Consistency builds trust
When you’re getting to know someone you start to form opinions based on your interactions. If they are dressed in a three-piece suit one day, like a punk rocker the next and then a race car driver you might have a hard time figuring out who that person is or what they are about. This person might pique your curiosity but would you be comfortable doing business with this person or having this individual being the face of your business?
People are creatures of habit, and we find comfort in things we find familiar. When we’re familiar with something, we innately trust it more. Naturally, this concept applies to design as well.
Established brands know the magic of consistency and are diligent when enforcing the rules. Anyone who’s ever worked in a creative position has received branding guidelines from their clients. This document is a brand’s style guide that outlines what you can and can’t do with any of their brand elements such as, logo, color palette, font, etc. The goal is to keep everyone in lock-step to maintain a consistent identity throughout their online and offline identity.
Consistency doesn’t keep you guessing
You’ll know a Coca-Cola product or company asset the instant you see it, even if it’s not spelled out. All you need to see is that iconic red color and the outline of a bottle and you make the connection with Coke. It may even evoke some memory you’ve had with the product, mixing Coke’s brand story with your history.
You know it’s fall when the pumpkin lattes are flowing and when Coke starts rolling out the cans with the Polar Bears.
That’s the power of consistency in branding and design!
They’ve made a consistent impression on you so many times that you know everything about their products without the need to see them. You recognize the “building blocks”—the core foundation of their brand and design—so when they release something new, you already understand who it’s coming from.
It’s dependable, trustworthy and comfortable.
Consistency builds recognition
Brand recognition is a powerful asset, as you can see from Coca-Cola’s example. However, what happens when you change the design of your product incorrectly?
Look no further than one of the most important lessons in the entire history of graphic design. In 2009, juice-selling giant Tropicana went through a significant brand redesign.

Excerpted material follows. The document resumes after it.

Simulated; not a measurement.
{"formula": "ZnO", "space_group": "P6_3mc", "property": "piezoelectric response", "method": {"name": "r²SCAN, from the Berry phases and stresses of strained cells, the Born charges and the vibrations at Γ, at 0 K", "program": "dft", "known_error": "In our tests of r²SCAN on three crystals like wurtzite, d₃₃ was 2 to 20% from the measured one, and a soft crystal's coefficients, or those whose electrons' and atoms' parts largely cancel, can be much further off."}, "notes": ["The coefficients are the independent ones of one domain, in Voigt's notation, with x along a and y in the plane of a and b. e is for a held strain, and d for a free crystal.", "The remaining notes are on the crystal's structure and ground state.", "A crystal with this formula and space group has been made, but this one began from another, predicted structure, and needn't have the same arrangement of atoms.", "The gap of an oxide of Zn, Cd, In or tetravalent Sn in r²SCAN is often half the real one."], "values": {"largest_longitudinal_e_C_per_m2": 1.08, "largest_longitudinal_d_pC_per_N": 8.6, "largest_shear_d_pC_per_N": 13.9, "size_of_hydrostatic_d_pC_per_N": 0.0, "largest_longitudinal_g_mV_m_per_N": 88.4, "largest_thickness_coupling_k2_percent": 5.7, "largest_shear_thickness_coupling_k2_percent": 10.3, "largest_clamped_film_e31f_C_per_m2": 1.04, "largest_harvesting_figure_GPa": 12.3, "e_C_per_m2": {"e15": -0.5, "e31": -0.54, "e33": 1.08}, "d_pC_per_N": {"d15": -13.9, "d31": -4.3, "d33": 8.6}, "elastic_constants_GPa": {"C11": 210, "C12": 134, "C13": 108, "C33": 234, "C44": 36.0}}, "structure": {"cell": {"a": 3.224, "c": 15.732}, "sites": [["Zn", "2a", 0, 0, 0], ["Zn", "2b", "1/3", "2/3", 0.1665], ["Zn", "2b", "1/3", "2/3", 0.8333], ["O", "2a", 0, 0, 0.1252], ["O", "2b", "1/3", "2/3", 0.292], ["O", "2b", "1/3", "2/3", 0.9588]], "relaxed_in": "r²SCAN", "starting_structure": "a calculated one from the Open Quantum Materials Database"}, "ground_state": {"method": "r²SCAN", "program": "dft", "energy_above_hull_meV_per_atom": 6, "magnetic_order": "none"}, "notes_on_the_results": {"notes": ["The longitudinal e is largest in size along c, at +1.08 C/m². Of that, −0.77 comes from the electrons with the atoms held, and +1.85 from the atoms' shifts, which follow the vibration at 386 cm⁻¹ (80% O and 20% Zn, by kinetic energy).", "A plate's most nearly longitudinal thickness vibration has a coupling k² of up to 5.7%, with the plate's normal along c. Along it, the static permittivity with the cell held is 9.4, and the stiffness against stretching is 234 GPa. A shear thickness vibration's k² is up to 10.3%, with the normal along any direction 32° from c. Its motion is along (x, y, z) = (0.90, 0.00, −0.44) if the normal lies between x and z, with an e of 0.70 C/m² in size and a stiffness at zero field of 51.7 GPa. The static permittivity along that normal is 9.3.", "In a film that its substrate holds in the plane, the transverse coefficient e₃₁,f, which is the charge on its faces for a stretch in the plane, is up to 1.04 C/m² in size, with the film's normal along c. With that normal, e₃₁,f is −1.04 C/m² for any stretch in the plane. Of the −1.04, +0.74 comes from the electrons with the atoms held, and −1.78 from the atoms' shifts, which follow the vibration at 386 cm⁻¹ (80% O and 20% Zn, by kinetic energy). The harvesting figure e₃₁,f²/ε is up to 12.3 GPa, with the normal along c, where the film's relative permittivity is 9.9.", "In size, the largest longitudinal d is 8.6 pC/N, along c. The largest voltage coefficient g of a plate with electrodes on its faces, which is d over the free crystal's permittivity, both along its normal, is 88.4 mV m/N, along c. The largest shear coefficient of any cut is 13.9 pC/N in size, with the field along any direction normal to c, and the shear in a plane that contains the field. The hydrostatic coefficient, which is the polarisation that an equal pressure on all sides gives, is 0.0 pC/N in size. For a field along the polar axis, in whichever sense gives the larger result, the least of the three principal strain coefficients is −4.3 pC/N.", "The remaining notes are on the crystal's structure and ground state.", "The crystal lies 6 meV per atom above another structure of this formula, a measured one (COD 2300450) in space group P6_3mc too but with its atoms arranged differently."]}, "run_times": {"this_property": ["r²SCAN DFPT Γ-point phonons, permittivity and Born charges with their ground state (12 atoms, 200 k-points, 675-point k-mesh for the density and further k-points of its own for the field's response): 90 s on 16 vCPUs (AMD EPYC).", "r²SCAN single point with Berry-phase polarisation, 5 runs (12 atoms, 300 k-points): 41 to 83 s each on 4 vCPUs (AMD EPYC), summing to 4.8 min.", "Together these used 43 vCPU-minutes."]}}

It was the result of breaking with consistency. With Tropicana’s botched redesign, the company lost the recognition they had built by cutting what was iconic to their product and their brand.
Tropicana’s signature visual element on their packaging is a fresh orange with a straw poked into it. This design was how people knew Tropicana for decades. It’s no exaggeration to say that replacing that orange quite literally cost Tropicana millions of dollars in losses.
You can see the difference between the original box and the redesign. The reasoning behind the redesign came from good intentions—however, they faced an immediate backlash from customers.
To make matters worse, they made a big mistake in their redesign. As you can see above, they completely redesigned every aspect of their identity at once. You can see why this might be harmful to an established Fortune 500 company. All of the brand equity they had built up over the years was overlooked. Within a few months, Tropicana had reverted to their original design.
A business makeover can be a good thing
Of course, it would be remiss not mention that there are exceptions to the rule.
You can improve and add value when a complete redesign takes place as a refresh of existing brand material without throwing away any existing brand equity. Or, a total refresh for brands not doing well can be used strategically to bring you back into the game, as seen in the case of Herbal Essences in 2013, where they adopted aspects of their older design in the 90’s to appeal to a new demographic. And lastly, when a company hasn’t had the chance to develop a strong, established brand, a total redesign is a blessing to help them get on track to represent their values accurately.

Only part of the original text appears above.